Friday, March 2, 2007

ART: Stories your’s and mine.

There were people from different walks of lives, even the almost stereotypical caricatures: flamboyant, drunk old men, proud, young and pretty muse apparitions, the calculative buyers, and the other worldly drifters. It was an evening for the celebration of art. It was as eventful as a social evening gets. When I left the premises I was reminded of a famous painter, Jatin Das’s words: “"Creativity is a transfer of energy".

I was left with a craving to script something after 48 hours of no sleep, truly energized by the exuberant creativity around me. But it also spawned the reflective questioning that ensued.

I was repeating to myself the usual artistic introspections and on the other hand I wondered about perceptions of art in a larger sense. I questioned: what it means to an artist, a artist, or me the artist: to exhibit. Art is personal; no artist would disagree. But all art seeks patronage and an audience. Exhibitionism somehow seemed antagonistic to the thesis of art being a personal tryst. One would agree that something heavy and wanting of expression within oneself drives the process of creation. Art sometimes is making sense, and hence sharing the knowledge produced becomes an exhibition. It is also a moment or pinnacle in occurrence which is not incidental but defining to the artist, exhibition then is a personal footnote on a dairy. I would go so far as saying that all art is crystallized, born in a moment of clarity or vision that makes it worth the effort of exhibiting.

There is a certain added dimension to what people have vaguely termed, ‘contemporary art’. Most contemporary art is a result of a lot of interrogation, internal, external and of regions between the two.

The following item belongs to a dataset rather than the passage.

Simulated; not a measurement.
{"material": "amorphous Co₇₀Hf₁₆B₁₄", "nominal_atomic_percent": {"B": 14.0, "Co": 70.0, "Hf": 16.0}, "how_its_cells_were_made": "The learned potential PET-OMat-S 1.0 cooled 4 melts of about 100 atoms (starting temperature 3700 to 4300 K) at 100 to 120 K/ps, with its pressure corrected to DFT's, to 45% of their starting temperature, and then to 300 K in a few ps. VASP, in r²SCAN at one k-point, with collinear spin from a ferromagnetic start, then relaxed each glass's atoms and volume at 0 K. So fast a quench leaves more disorder than a real glass has, and the composition may really crystallise or unmix.", "cell": "Number 1 of 4. One cell's values scatter about the glass's.", "atoms_in_the_cell": {"B": 14, "Co": 70, "Hf": 16}, "structure": {"method": "A learned potential's quench, relaxed in r²SCAN by VASP.", "cubic_cell_side_angstrom": 10.519, "positions_angstrom": {"B": [[4.15, 9.17, 6.65], [2.58, 7.52, 10.46], [3.09, 0.17, 10.36], [7.98, 9.2, 10.35], [8.06, 5.54, 3.86], [3.14, 5.31, 7.69], [6.69, 1.04, 10.46], [9.21, 9.93, 9.1], [9.41, 2.08, 9.77], [4.52, 7.18, 3.99], [2.0, 10.4, 8.9], [0.81, 9.02, 1.78], [9.49, 0.5, 6.0], [7.01, 1.48, 7.49]], "Co": [[5.16, 2.38, 0.02], [2.19, 9.59, 6.88], [3.36, 3.04, 6.92], [5.62, 4.79, 4.79], [6.14, 8.57, 10.21], [8.97, 1.16, 7.81], [8.98, 4.15, 10.28], [9.95, 5.6, 8.81], [7.76, 3.64, 4.51], [8.54, 8.04, 8.83], [1.5, 4.04, 7.78], [7.45, 6.01, 5.75], [6.15, 0.36, 4.1], [5.75, 8.86, 5.09], [8.53, 0.61, 0.39], [5.25, 2.39, 8.18], [2.98, 5.54, 0.75], [1.62, 1.45, 0.98], [0.28, 6.29, 3.34], [3.71, 0.62, 7.7], [6.33, 4.36, 9.37], [0.24, 0.6, 9.63], [1.14, 3.74, 10.23], [7.5, 2.34, 9.27], [5.61, 8.64, 7.91], [6.43, 6.93, 3.67], [8.9, 9.99, 4.35], [10.24, 9.73, 7.26], [6.96, 6.49, 8.0], [10.11, 8.52, 3.05], [9.69, 2.46, 5.67], [1.97, 5.93, 9.25], [0.58, 0.43, 4.64], [3.42, 8.95, 8.97], [5.64, 2.53, 5.79], [4.98, 0.22, 9.72], [5.71, 0.19, 6.72], [5.28, 6.92, 6.17], [2.72, 1.9, 9.38], [1.53, 3.0, 5.19], [5.26, 7.02, 1.6], [10.05, 2.47, 1.12], [1.8, 9.32, 0.29], [6.05, 0.54, 1.67], [8.67, 7.56, 4.58], [1.06, 6.11, 7.04], [10.35, 0.26, 2.18], [3.74, 0.58, 1.74], [2.12, 9.93, 3.05], [4.7, 9.15, 2.99], [10.42, 2.62, 3.51], [5.09, 4.77, 7.19], [2.16, 1.8, 3.22], [3.66, 4.05, 9.28], [9.24, 4.36, 2.37], [4.27, 5.28, 2.88], [7.17, 10.36, 8.84], [7.22, 3.1, 1.04], [3.68, 3.42, 4.65], [4.15, 8.91, 0.73], [8.66, 6.73, 2.37], [9.36, 6.88, 6.98], [3.24, 3.12, 1.05], [5.17, 4.65, 0.78], [7.66, 1.36, 5.59], [6.78, 4.93, 2.42], [9.77, 8.94, 0.52], [3.16, 7.33, 7.24], [9.94, 3.26, 8.28], [3.33, 8.41, 4.96]], "Hf": [[7.57, 6.39, 0.17], [7.46, 9.01, 2.28], [0.78, 8.16, 8.75], [2.82, 5.7, 5.21], [0.22, 6.39, 0.73], [2.53, 7.43, 2.56], [5.21, 2.68, 2.87], [7.68, 3.88, 7.13], [10.09, 4.93, 5.24], [4.65, 6.54, 9.35], [3.61, 0.59, 5.02], [8.19, 1.52, 2.92], [0.76, 8.14, 5.34], [1.63, 4.29, 2.66], [7.89, 9.15, 6.56], [1.11, 1.41, 7.19]]}}, "density": {"method": "The volume that VASP's r²SCAN gave after the learned potential's quench.", "known_error": "Against 31 measured amorphous metals it was 3% high on average, and its root-mean-square error in a change was 9%.", "g_per_cm3": 10.2}}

Not to say that other traditional arts did not, contemporary art alone foregrounds this exploration. This form of art is meditation which does not culminate in the exhibition, but in fact carries forth the dialogic process that the artist begins for his own self. The artist’s personal dialog and the dialogue on the outside between the art and the viewer lend to multiplicities. To each it derives a satisfaction, maybe a personal catharsis too. Exhibiting then is an artist’s way of exposing a thought process, an experience that they find valuable, or a finding that is of occasion to them. I am speaking to you my thoughts like strokes on a painting seek to speak to you. Fortunately, words are malleable and so is art, to take on meanings and expressions that are diverse and at once fascinating.